Data arrays must be specifically declared and dimensioned using the array keyword (unlike associative arrays, which can come into existence when used in an expression). The arrays can have one or two dimensions. The mca_get() and image_get() functions can directly fill the arrays with data from one- or two-dimensional detectors.
Data arrays can be used in expressions containing the standard arithmetic operators to perform simultaneous operations on each element of the array. In addition, a subarray syntax provides a method for performing assignments, operations and functions on only portions of the array.
The functions array_dump(), array_fit(), array_op(), array_copy(), array_plot(), array_pipe() and array_read() handle special array operations.

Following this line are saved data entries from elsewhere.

# ML estimates for real and hypothetical materials (not first-principles results)

ML-r²SCAN+rVV10 run on C10H11MnO3 [P2_1/m, no. 11] finished: shear elastic modulus = 6.1 GPa
ML-r²SCAN with HSE06 band edges run on TiB2 in contact with InGaP2(110) (remark: this method failed a lab check) finished: n-type Schottky barrier = 0.74 eV
ML-r²SCAN+U run on Ca3DyV3CrO12 [P-1, no. 2], T = 300 K finished: lattice contribution to thermal conductivity in the isotopically pure limit = 5.0 W/(m·K)
ML-r2SCAN run on a-SiO2/a-HfO2 heterostructure with a ternary oxide interlayer of 75 cation% Li and 25 cation% B (remark: a learned potential made the glass; this method failed a lab check; the HfO2 is largely crystalline) finished: threshold voltage shift ΔV_th = -0.806 V
ML-r²SCAN+rVV10 run on AuVTe5 [Cmcm, no. 63] finished: plasma frequency ω_p = 2.82 eV
ML-r2SCAN run on YCu3O4 [Pm-3n, no. 223] finished: bulk modulus K = 175 GPa
ML-r²SCAN+rVV10 with HSE06 band edges run on tetragonal BaTiO3(100)/rhombohedral Al2O3(0001) junction finished: E_v(film) - E_v(substrate) = 0.67 eV
ML-r²SCAN on a learned potential's paths run on SrFe4O7 [C2/c, no. 15], Sr vacancy (V_Sr) diffusion, ion charge: 2, path: the easiest finished: E_mig = 2.71 eV
ML-r²SCAN+rVV10 with HSE06 band edges run on TiN(100)/single-layer WSe2 junction (remark: this method failed a lab check) finished: n-type Schottky barrier = 0.20 eV
ML-r2SCAN run on Nb3Te2B4 [Cmmm, no. 65] finished: estimated band gap E_g = 0.00 eV
ML-r²SCAN with HSE06 band edges run on β-NaFeO2-type cadmium germanium nitride, H at an interstitial site (H_i), at the defect's most favorable μ limit (remark: further charges may be stable) finished: E_form (E_F at midgap) = 0.41 eV
ML-r2SCAN run on CaCoSi2 [Cmcm, no. 63], (010) face finished: surface energy = 1.15 J m⁻²
ML-r²SCAN+rVV10 run on amorphous In61La24Ga8Ti7 oxide (remark: a learned potential made the glass) finished: Young's modulus = 96 GPa
ML-r²SCAN, from the Fermi surface run on BaAu [Cmmm, no. 65] finished: directionally averaged Drude plasma energy = 4.15 eV
ML-r2SCAN run on V2MgFe3 [R-3m] finished: E_f = 0.10 eV per atom
ML-r²SCAN+rVV10 with HSE06 band edges run on PtTe2/single-layer BiOBr junction (remark: this method failed a lab check) finished: n-type Schottky barrier = -0.28 eV
ML-r2SCAN run on AlSn2P4O14F3 [P1, no. 1] finished: conduction-band effective mass = 0.67 m₀
ML-r²SCAN with HSE06 band edges run on LiZn(CO3)(OH) [Pmn2_1, no. 31], Ce dopant on a Li site (Ce_Li), at the defect's most favorable μ limit (remark: further charges may be stable) finished: E_form (E_F at midgap) = 3.16 eV
ML-r2SCAN run on YWN3 [R3c, no. 161], (11-20) face finished: surface energy = 1.53 J m⁻²
ML-r2SCAN run on Co2CuSn [P321] finished: orientation-averaged linear expansion coefficient α(300 K) = 15.9 ×10⁻⁶ K⁻¹
ML-r²SCAN+rVV10 with HSE06 band edges run on In(101) in contact with orthorhombic perovskite-type YAlO3(001) finished: n-type Schottky barrier = 3.24 eV
ML-HSE06 run on Ba2Ge [Pnma, no. 62], (101) face, from the bulk band edges finished: valence band maximum below the vacuum level = 2.33 eV
ML-r2SCAN run on PdPtAu4 [Amm2, no. 38] finished: E_f = -0.01 eV per atom
ML-PBEsol run on Ca3PoO6 [P21/m] finished: bulk modulus K = 107 GPa
an ML model of a dielectric-dependent hybrid + SOC run on BaTi0.75Zr0.25O3/SrHf0.25Zr0.75O3 interface (substrate: Ba0.5Sr0.5TiO3(001)) (remark: this method failed a lab check) finished: E_v(first layer) - E_v(second layer) = 0.57 eV
ML-r2SCAN run on a-In0.52Te0.28Si0.2O1.74 (remark: a learned potential made the glass) finished: static relative permittivity = 13.5
ML-r2SCAN run on Y3SrPt12 [Pnma, no. 62] finished: E_f = -0.96 eV per atom
ML-r²SCANh run on lanthanum aluminate [Pm-3m, no. 221] (remark: without LO-TO splitting) finished: highest phonon wavenumber at q = 0 (without LO–TO splitting) = 666 cm-1
ML-DD-RSH-CAM run on FrRb2Ga9 [I-4m2, no. 119], Ga interstitial (Ga_i) (remark: further charges may be stable) finished: transition level ε(0/-) measured from the VBM = 0.47 eV
ML-r2SCAN run on NaGa3S5 [Pbam] finished: m_h = 2.15 m₀
ML-HSE06 + SOC run on GaAs0.5Sb0.5/In0.375Al0.25Ga0.375P on InP(001) (remark: this method failed a lab check) finished: E_v(first layer) - E_v(second layer) = 0.72 eV
ML-r2SCAN run on Zn2In2O5 [R3m, no. 160] finished: m_h = 2.77 m₀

The functions fmt_read() and fmt_write() provide a means to transfer array data to and from binary-format data files. Also, the functions mca_get(), mca_sget(), mca_put(), mca_sput(), image_get() and image_put() accept array arguments.
The print command will print data arrays in a concise format on the screen, giving a count of repeated columns and rows, rather than printing each array element.
Array data can be placed in shared memory, making the data accessible to other processes, such as image-display or data-crunching programs. The shared arrays can both be read and written by the other processes. The implementation includes a number of special aids for making the processes work smoothly with spec.
Usage
Data arrays must be declared with the array key word. One- and two-dimensional arrays are declared as:
[shared] [type] array var[cols] [shared] [type] array var[rows][cols]
On platforms that support System V Interprocess Communication (IPC) calls, the shared keyword causes spec to place the array in shared memory (see below). The type keyword specifies the storage type of the array and may be one of byte, ubyte, short, ushort, long, ulong, long64, ulong64, float, double or string. An initial u denotes the "unsigned" version of the data type. The short and ushort types are 16-bit (two-byte) integers. The long and ulong types are 32-bit (four-byte) integers. The long64 and ulong64 types are 64-bit (eight-byte) integers. The float type uses four bytes per element. The double type uses eight bytes per element. The default data type is double.
The array name var is an ordinary spec variable name. Arrays are global by default, although they may also be declared local within statement blocks.
Unlike traditional spec associative arrays, which can store and be indexed by arbitrary strings or numbers, a data array is indexed by consecutive integers (starting from zero), and can hold only numbers, or in the case of string arrays, only strings.
Operations on these arrays can be performed on all elements of the array at once, or on one or more blocks of elements. Consider the following example:
array a[20] a = 2 a[3] = 3 a[10:19] = 4 a[2,4,6,10:15] = 5
The first expression assigns the value 2 to all twenty elements of the array. The second expressions assigns 3 to one element. The third assign the value 4 to the tenth through last element. The final expression assigns the value 5 to the elements listed.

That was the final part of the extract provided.